Two British Methodist ministers become Lords

June 22, 2004    

By Kathleen LaCamera*

LONDON, England (UMNS)—Two Methodist pastors have been invited to take up seats in Britain’s House of Lords.

The Rev. Leslie Griffiths, superintendent minister at Wesley’s Chapel in London, and the Rev. J. Roger Roberts, a minister serving in the Welsh Dyffryn Conwy Circuit, were among the 46 people awarded “life peerages” for their service and contributions to the British Empire.

Lord Giffiths and Lord Roberts officially will be presented to the House of Lords on June 30.

“It was a bolt from the blue, it really was,” Griffiths told United Methodist News Service.

Used to a high-profile congregation at Wesley’s Chapel, Griffith thought that the representative from Prime Minister Tony Blair’s cabinet who appeared on his doorstep had come for a pastoral chat. “I made a pot of tea and sat down thinking I knew what she wanted to chat about, but I didn’t.”

Roberts received the news of his life peerage via fax while serving as the interim pastor of the largest Welsh congregation outside of Wales, the Dewisant Church in Toronto. The congregation immediately gave their 68-year-old visiting pastor a standing ovation.

The life peerages and other similar awards are part of 2004 Queens Birthday Honors List. Those on the list are recommended by political and community leaders throughout the United Kingdom. Honors are awarded to individuals from all walks of life from school crossing guards to sports personalities to charity volunteers to business people.

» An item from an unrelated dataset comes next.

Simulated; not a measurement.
{"formula": "Cs4HTeCl", "space_group": "I4mm", "property": "effective masses", "method": {"name": "r²SCAN+rVV10 without spin–orbit coupling or phonons, as the bare bands' conductivity masses, averaged over each edge's carriers at 300 K", "program": "The DFT code and BoltzTraP2 26.3.1", "known_error": "In our tests against HSE06 with spin–orbit coupling, r²SCAN's mean masses were 8% off for the electrons of 12 semiconductors and 13% off for the holes of nine, which were mostly too light."}, "notes": ["A carrier's mass is the harmonic mean over directions.", "The distance to the next band is the least at one k-point, among the states within 0.1 eV of the edge.", "Spin–orbit coupling on its heavy atoms can change the masses markedly.", "Values are capped at 50 mₑ. A heavier mass is only rough, and the interpolation's noise can make it far too light.", "Coordinates of k are in the reciprocal axes of the conventional cell.", "The remaining notes are on the crystal's structure and ground state.", "The gap in r²SCAN+rVV10 is typically 20 to 30% too narrow, by our tests.", "With spin–orbit coupling a gap in r²SCAN+rVV10 is usually too narrow, so it needn't be nearer the real one than the gap without."], "caution": "Some of these results are doubtful; see the notes after them.", "values": {"electron_mass_mₑ": 0.46, "electron_masses_by_direction_mₑ": {"in the ab plane": 0.39, "along c": 0.69}, "electron_density_of_states_mass_mₑ": 0.46, "effective_density_of_conduction_states_at_300_K_per_cm3": 7.8e+18, "conduction_bottom_at": "Γ", "distance_to_the_next_conduction_band_eV": 0.58, "hole_mass_mₑ": 2.3, "hole_masses_by_direction_mₑ": {"in the ab plane": 1.6, "along c": "over 50"}, "hole_density_of_states_mass_mₑ": 4.9, "effective_density_of_valence_states_at_300_K_per_cm3": 2.7e+20, "valence_top_at": "zone-boundary point k = (0.5, 0.5, 0)", "distance_to_the_next_valence_band_eV": 0.0}, "structure": {"cell": {"a": 5.567, "c": 19.334}, "sites": [["Cs", "2a", 0, 0, 0], ["Cs", "2a", 0, 0, 0.3556], ["Cs", "4b", 0, 0.5, 0.1785], ["H", "2a", 0, 0, 0.2071], ["Te", "2a", 0, 0, 0.5445], ["Cl", "2a", 0, 0, 0.8134]], "relaxed_in": "r²SCAN+rVV10", "starting_structure": "a calculated one from the Alexandria database"}, "ground_state": {"method": "r²SCAN+rVV10", "program": "dft", "energy_above_hull_meV_per_atom": 83, "magnetic_order": "none"}, "notes_on_the_results": {"notes": ["Holes, whose edge lies at the zone-boundary point k = (0.5, 0.5, 0): 1.57 mₑ in the ab plane and 620 along c, with a harmonic mean of 2.34. Their density-of-states mass, with all bands and valleys, is 4.90 mₑ. At the edge's own wavevector, the next band lies 0.29 eV lower. Among the states within 0.1 eV of the edge, that vertical distance falls to zero.", "HSE06 puts the valence top at Γ, so the holes' masses may differ from these.", "With spin–orbit coupling the valence top is at Γ, so the holes' masses may differ from these."]}, "run_times": {"this_property": ["r²SCAN+rVV10 single point with band energies, 2 runs (7 atoms, 32 k-points): 8 s (bands at 3 k-points) and 9 s (bands at 30 k-points) on 4 vCPUs (Intel Xeon).", "r²SCAN+rVV10 single point with band energies, 4 runs (7 atoms, 32 k-points): from 10 s (bands at 114 k-points) to 26 s (bands at 320 k-points) on 16 vCPUs (Intel Xeon), summing to 69 s.", "BoltzTraP2, band interpolation and Boltzmann transport (7 atoms, 5 bands, 268 irreducible k-points): 14 s on 4 vCPUs (Intel Xeon).", "Together these used 20 vCPU-minutes."]}}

The particular category of “life peer” brings with it the title of “Lord” and full voting rights within the House of Lords. “The Lords” is Britain’s second parliamentary body after the House of Commons and has some similarities to the U.S. Senate.

Both Griffiths and Roberts come from Wales and will take on names reflecting their Welsh roots. Leslie Griffiths becomes Lord Griffiths of Pembrey and Burry Port in the Dyfed. Roger Roberts becomes Lord Roberts of Llandudno.  

Fluent in French, Griffiths and his wife, Margaret, spent 10 years in Haiti working directly for the Haitian Methodist Church on issues related to education and community development. That firsthand experience has made him a valuable advisor on Haiti to the UK Labor Party and the Blair government.

A former president of the British Methodist Church, Griffiths has also worked extensively on international issues related to Africa and the Middle East. He has served as a teacher, headmaster and school governor at home and abroad and also has been active in addressing urban social problems related to homelessness, addiction, penal reform and resettlement of displaced people.
 
In a recent interview with the British Methodist Recorder, Griffiths recalled his early life in the small Welsh village of Burry where he was raised single-handedly by his mother. His family was so poor that Griffiths did not have meat at home until he was 16 years of age. Members of the local Methodist chapel put up the money needed to buy Griffiths’ high school uniform and funded his school trips.

Griffiths said he hopes that his contributions as a preacher and in the Lords will “vindicate the faith people have had” in him over the years.

Roberts, who had since returned to Britain from Canada told United Methodist News Service he still hadn’t “come to terms” with his peerage.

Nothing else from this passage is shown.